What I read about was how the Swedes had created what some might call a Utopia of sorts. Everything about the society maintained a balance that I personally envy. People in Sweden have the opinion that you WORK TO LIVE and not the other way around. A testimate of this fact is that Swedes work the least amount of hours in all the European Union. In fact a typical Canadian working year is based on a 2080 work hour year whereas in comparasion, a Swedish work year is approximately 1519 hours!
In actual fact, when I was working in Canada, my work hours typically consisted of getting to work at 6:30 and leaving at 6pm! I would even come in on the weekends during times where we were busy. It seems that they have figured out that delicate balance between work and personal time. This can be seen in all facets of society here:
  • There are no 24 hour grocery stores and most typically close at 8 or 9 pm
  • The liquor store is open till 5pm most days, 7 on fridays and closes at 3 on saturdays! (dont even think about Sunday, thats the day of rest)
  • Many institutions close for lunch between 12 and 1
  • My current accommodation has office hours between 8 and 9 am daily, and at no other times.
  • The underground runs until 12:30 am during the week (at least in Stockholm!)
  • Even 7-11 stores, which are very popular here, close at 11!

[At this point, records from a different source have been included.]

Simulation summary

Mg$_4$PdAu$_3$ (0001) [R$\bar{3}$m] (half a layer of Au termination above Mg, Au and Mg) was studied in r²SCAN, where its work function Φ equals 3.86 eV.
The (110) surface of pyrite-type PtSb2 [Pa-3] (ending in half a plane of Sb over PtSb) was studied in r²SCAN, where its work function Φ equals 4.61 eV.
Within r²SCAN, La$_3$Pd$_2$ZnIn$_3$ (10$\bar{1}$0) [P$\bar{6}$2m] (half a layer of LaZnIn termination above In) is found to have a work function Φ of 3.55 eV.
Ti$_3$NiAl$_2$O (1 1 1) [Fd$\bar{3}$m] (half a layer of Ti termination above 3 Al) was studied in r²SCAN, where its work function Φ equals 3.36 eV.
CaMg$_4$Au (1 0 1) [Pmma] (Ca termination above Mg) was studied in r²SCAN, where its work function Φ equals 3.05 eV.
NiGaCr$_4$Se$_8$ (1 1 1) [F$\bar{4}$3m] (half a layer of Cr termination above Ni) was studied in r²SCAN, where its work function Φ equals 5.15 eV.
NiPt (10$\bar{1}$1) [R$\bar{3}$m] (Ni termination above Pt) was studied in r²SCAN, where its work function Φ equals 4.73 eV.
LaFeRhGe$_2$ (1 0 1) [I$\bar{4}$m2] (half a layer of La termination above Rh) was studied in r²SCAN, where its work function Φ equals 2.95 eV.
CoPd$_3$Cu$_2$ (1 0 0) [P4/mmm] (half a layer of Pd termination above CoCu$_2$) was studied in r²SCAN, where its work function Φ equals 4.51 eV.
BiHgN (0 1 0) [P$\bar{1}$] (half a layer of N termination above Bi$_2$Hg) was studied in r²SCAN+rVV10, where its work function Φ equals 3.70 eV.
Within r²SCAN, ZrRhGa (10$\bar{1}$0) [P$\bar{6}$2m] (Ga termination above Rh) is found to have a work function Φ of 4.58 eV.
CaNi$_2$Si (0001) [P6$_3$/mmc] (Ni termination above Si) was studied in r²SCAN, where its work function Φ equals 4.97 eV.
The (111) surface of Ru2HfSi [Fm-3m] (ending in half a plane of Ru over Si) was studied in r²SCAN, where its work function Φ equals 4.66 eV.
La$_2$Ni$_2$In (0 1 0) [Pbam] (La termination above Ni) was studied in r²SCAN, where its work function Φ equals 2.52 eV.
The (10-10) surface of Ba3Sc2TaO9 [P-3m1] (ending in BaScO over 2 O and BaTaO) was studied in r²SCAN, where its work function Φ equals 2.06 eV.
TiNb$_4$In (1 1 0) [Cmmm] (half a layer of In termination above Nb) was studied in r²SCAN, where its work function Φ equals 4.16 eV.
Within r²SCAN, the (211) surface of Hf4FeCo [I422] (ending in Co over Hf) is found to have a work function Φ of 4.03 eV.
Within r²SCAN, Li$_2$Nd$_2$Si$_3$ (0 1 0) [Cmcm] (2 Li termination above Si) is found to have a work function Φ of 3.21 eV.
Within r²SCAN, Y$_3$Ir$_2$PdSn$_3$ (10$\bar{1}$0) [P$\bar{6}$2m] (half a layer of YPdSn termination above Sn) is found to have a work function Φ of 3.84 eV.
W$_2$CoB$_2$ (0 0 1) [Immm] (half a layer of CoB$_2$ termination above W) was studied in r²SCAN, where its work function Φ equals 5.25 eV.
Within r²SCAN, AuSn (1 0 0) [Pnma] (Au termination above Sn) is found to have a work function Φ of 4.39 eV.
La$_9$In$_3$C$_2$ (10$\bar{1}$0) [P$\bar{3}$m1] (2 La termination above LaInC, 2 La and LaInC) was studied in r²SCAN, where its work function Φ equals 2.60 eV.
Within r²SCAN, the (110) surface of MoSi2-type FeAl2 [I4/mmm] (ending in FeAl2 over FeAl2) is found to have a work function Φ of 4.58 eV.
Within r²SCAN, MgAg$_3$Zn$_4$ (1 1 4) [Immm] (MgAg$_3$Zn$_4$ termination above MgAg$_3$Zn$_4$) is found to have a work function Φ of 4.44 eV.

Kidding aside, I have to admit there is a certain understandability about the hours that Swedes keep. Family and friends are important, these things take nurturing to develop and ultimately all of this takes time. How many times have you heard of a story where one member of a household is working long hours and it ends up causing problems in the nuclear family unit. Closing shops early means that more time is spent with loved ones and ultimately these loved ones develop into well integrated members of society. The Cycle of life as it were.